In a striking policy reversal, the city’s Human Resources Administration (HRA) announced early this month that it will close three controversial hub centers created to provide job training and other social services for disabled people who are part of its Wellness Comprehensive Assessment, Rehabilitation and Employment (WeCare) program.

The city opened the hubs a year ago, claiming that they would more efficiently provide specialized services to WeCare’s disabled clients. But advocates for the disabled sued, arguing that the move to centralized locations violated the Americans with Disabilities Act.

As reported in City Limits Weekly #533, U.S. District Court Judge Laura Taylor Swain ruled that the city discriminated against the disabled by forcing them to travel to the specialized centers in Manhattan, Brooklyn and the Bronx without giving them the option of remaining at their neighborhood social service office. The hub system “constitutes a hardship” and “clearly violates the mandate that persons with disabilities be given the opportunity to participate in mainstream services,” Judge Swain wrote.
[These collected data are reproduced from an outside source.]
Relaxed structures: SnPt2Se6

A uniaxial stress strained SnPt2Se6 along [0001]. Positive strain is tensile. Indices refer to the conventional cell of the ordered crystal (P-3m1). The atoms and the rest of the lattice relaxed, so that the only stress is the imposed one.

SnPt2Se6 (P-3m1), +1% uniaxial strain along [0001], relaxed in PBE+D3(BJ) (VASP):
{"group": "P-3m1", "cell": {"a": 3.79, "c": 15.765}, "sites": [["Pt", "2c", 0, 0, 0.1524], ["Se", "2d", "1/3", "2/3", 0.0723], ["Se", "2d", "1/3", "2/3", 0.3972], ["Se", "2d", "1/3", "2/3", 0.7664], ["Sn", "1b", 0, 0, 0.5]]}

SnPt2Se6 (P-3m1), +2% uniaxial strain along [0001], relaxed in PBE+D3(BJ) (VASP):
{"group": "P-3m1", "cell": {"a": 3.784, "c": 15.921}, "sites": [["Pt", "2c", 0, 0, 0.1519], ["Se", "2d", "1/3", "2/3", 0.0724], ["Se", "2d", "1/3", "2/3", 0.3981], ["Se", "2d", "1/3", "2/3", 0.7674], ["Sn", "1b", 0, 0, 0.5]]}

SnPt2Se6 (P-3m1), +3% uniaxial strain along [0001], relaxed in PBE+D3(BJ) (VASP):
{"group": "P-3m1", "cell": {"a": 3.779, "c": 16.078}, "sites": [["Pt", "2c", 0, 0, 0.1514], ["Se", "2d", "1/3", "2/3", 0.0724], ["Se", "2d", "1/3", "2/3", 0.3989], ["Se", "2d", "1/3", "2/3", 0.7684], ["Sn", "1b", 0, 0, 0.5]]}

SnPt2Se6 (P-3m1), +3% uniaxial strain along [0001], other dimensions held, relaxed in PBE+D3(BJ) (VASP):
{"group": "P-3m1", "cell": {"a": 3.796, "c": 16.078}, "sites": [["Pt", "2c", 0, 0, 0.1512], ["Se", "2d", "1/3", "2/3", 0.0727], ["Se", "2d", "1/3", "2/3", 0.3992], ["Se", "2d", "1/3", "2/3", 0.7691], ["Sn", "1b", 0, 0, 0.5]]}

Relaxed structures: AgCuIn2

In AgCuIn2, every In atom was replaced by Al or Ru. Each began in the structure of AgCuIn2, and the atoms and the lattice relaxed within its symmetry.

AgCuAl2 (Pmmm), held on the lattice of AgCuIn2, relaxed in PBEsol:
{"group": "Pmmm", "cell": {"a": 3.022, "b": 3.715, "c": 6.535}, "sites": [["Ag", "1h", 0.5, 0.5, 0.5], ["Al", "2q", 0, 0, 0.2224], ["Cu", "1f", 0.5, 0.5, 0]]}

At the time, HRA and the city’s law department said they were considering an appeal. But on May 3rd, the corporation counsel’s office reversed itself, sending a letter to Judge Swain indicating HRA would be closing the three hub offices within 90 days, returning to the previous system of clients being serviced by one of 29 local community offices. Two days later, HRA confirmed the move. “This was a difficult decision made more difficult by the excellent work of our dedicated staff in launching the program,” Commissioner Verna Eggleston said in a press release. In just over a year, she claimed, the hub centers had made 80,000 referrals and placed almost 1,400 people in jobs.

While happy that the disabled will no longer have to journey to distant neighborhoods to get services, disability advocates are now scrambling to ensure that staffers will be in place at the community offices when the hubs are closed.
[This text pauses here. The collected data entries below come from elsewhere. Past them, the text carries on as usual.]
Relaxed surfaces of NaYSe2 (R-3m)

Miller indices refer to the conventional cell with roughly a = 4.1 Å, c = 20.8 Å. A slab's termination, or an adsorbate's site, needn't be the most stable one. Unless it was free, the lattice is the bulk crystal's, which may come from another functional.

A (10-14) slab (5 Na, 10 Se and 5 Y atoms), relaxed in r2SCAN+rVV10:
20
Lattice="4.1135 0 0 0 8.3502 0 0 0 27.1506" pbc="T T F"
Se 0 4.493 7.562
Na 2.057 2.32 7.7
Se 0 0.024 7.763
Y 2.057 6.356 7.902
Y 0 0.157 10.629
Na 0 4.287 10.592
Se 2.057 2.127 10.706
Se 2.057 6.486 10.653
Se 0 0.16 13.503
Y 2.057 2.149 13.575
Se 0 4.138 13.648
Na 2.057 6.324 13.575
Se 2.057 2.17 16.444
Y 0 4.14 16.522
Se 2.057 6.161 16.497
Na 0 0.01 16.558
Y 2.057 6.292 19.249
Se 0 4.273 19.388
Na 2.057 1.978 19.45
Se 0 8.154 19.588

A (10-17) slab (14 Na, 28 Se and 14 Y atoms), relaxed in r2SCAN+rVV10:
56
Lattice="8.2269 0 0 -2.0567 10.7823 0 0 0 31.1831" pbc="T T F"
Na 6.169 10.399 7.81
Se -0.006 8.559 8.309
Se 4.12 8.558 8.311
Y 2.054 6.715 8.996
Y 6.173 6.694 9.042
Se 0.009 4.803 9.172
Se 4.104 4.821 9.184
Na 2.088 2.87 9.961
Na 6.137 2.87 9.957
Se -0.001 0.713 10.493
Se 4.114 0.707 10.549
Y 0.022 9.559 10.989
Y 4.091 9.557 10.989
Se 2.055 7.616 11.602
Se 6.172 7.635 11.626
Na 0 5.483 12.165
Na 4.113 5.488 12.169
Se 6.173 3.426 12.848
Se 2.054 3.425 12.852
Y 0 1.492 13.309
Y 4.114 1.481 13.304
Se -0.008 10.333 13.76
Se 4.121 10.332 13.762
Na 2.057 8.26 14.497
Na 6.171 8.259 14.502
Se 0.002 6.163 15.13
Se 4.112 6.161 15.119
Y 2.06 4.22 15.593
Y 6.166 4.222 15.59
Se -0.002 2.279 16.053
Se 4.115 2.281 16.064
Na 2.056 0.183 16.681
Na 6.17 0.182 16.686
Se 2.049 8.892 17.421
Se 6.178 8.891 17.423
Y 0 6.95 17.874
Y 4.113 6.96 17.88
Se 2.054 5.016 18.335
Se 6.173 5.017 18.331
Na 0 2.958 19.018
Na 4.114 2.954 19.014
Se 2.055 0.807 19.557
Se 6.172 0.826 19.581
Y 2.079 9.667 20.194
Y 6.148 9.665 20.194
Se 4.113 7.735 20.634
Se 0.001 7.729 20.69
Na 2.09 5.571 21.226
Na 6.138 5.571 21.222
Se -0.009 3.639 22.011
Se 4.123 3.62 21.999
Y 2.054 1.748 22.141
Y 6.173 1.727 22.187
Se 2.05 10.666 22.872
Se 6.176 10.665 22.874
Na 0.001 8.825 23.373

A (0001) slab (4 Na, 8 Se and 4 Y atoms), relaxed in r2SCAN+rVV10:
16
Lattice="4.1135 0 0 0 7.1247 0 0 0 29.0353" pbc="T T F"
Na 0 0.031 8.083
Se 0 2.389 9.495
Se 2.057 5.925 9.458
Y 2.057 1.214 11.091
Y 0 4.724 11.074
Se 2.057 3.58 12.689
Se 0 7.108 12.679
Na 0 2.359 14.521
Na 2.057 5.953 14.514
Se 0 4.732 16.346
Se 2.057 1.204 16.356
Y 0 7.098 17.944
Y 2.057 3.589 17.962
Se 2.057 5.923 19.541
Se 0 2.387 19.578
Na 2.057 1.157 20.952

A (1 0 -1 10) slab (7 Na, 14 Se and 7 Y atoms), relaxed in r2SCAN+rVV10:
28
Lattice="4.1135 0 0 0 13.7175 0 0 0 27.5851" pbc="T T F"
Se 0 2.328 7.707
Y 2.057 0.651 8.649
Na 0 7.342 8.68
Se 0 12.486 9.172
Se 2.057 5.614 9.365
Y 0 3.722 10.093
Na 2.057 10.825 10.314
Se 2.057 1.981 11.093
Se 0 8.726 11.17
Y 2.057 6.823 11.976
Na 0 13.707 11.984
Se 0 5.029 12.737
Se 2.057 11.782 13.062
Na 2.057 3.084 13.793
Y 0 9.943 13.793
Se 2.057 8.103 14.523
Se 0 1.139 14.848
Na 0 6.178 15.601
Y 2.057 13.062 15.609
Se 0 11.159 16.415
Se 2.057 4.186 16.492
Na 2.057 9.06 17.271
Y 0 2.446 17.492
Se 2.057 0.554 18.22
Se 0 7.399 18.413
Y 2.057 5.516 18.936
Na 0 12.543 18.905
Se 0 3.84 19.878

Legal Aid Society Staff Attorney Kathleen Kelleher, who represented the disabled in the lawsuit, said her agency was especially concerned that WeCare clients would be notified of the changes in an effective and timely manner. Indeed, said Freya Riel, a policy analyst with the City Council’s General Welfare Committee, city officials don’t know how many WeCare clients will be impacted by the hub closings and have offered only vague documentation on the utility of the program. Kelleher suggested that the city should also notify community groups and elected officials about the hub closings.

One of the unions representing WeCare’s workers (Local 1180 of the Communications Workers of America) says it met with HRA in mid-May and was assured that there would be no layoffs and that staffers will be redeployed to the local offices.

But returning to the way the program once worked may not be simple. With personnel reassigned and office space re-allocated for the past year, neighborhood offices may not be able to accommodate the new additions.

“The local centers will be overtaxed,” said Eddie Gates, assistant director of the Clerical Division of the NYC Clerical-Administrative Employees Union (Local 1549 of the American Federation of State, County and Municipal Employees), who attended the meeting with HRA.

According to the City Council General Welfare Committee, WeCare is the city’s most expensive job training-oriented program, serving approximately 45,000 clients over the past year at a cost of $67 million.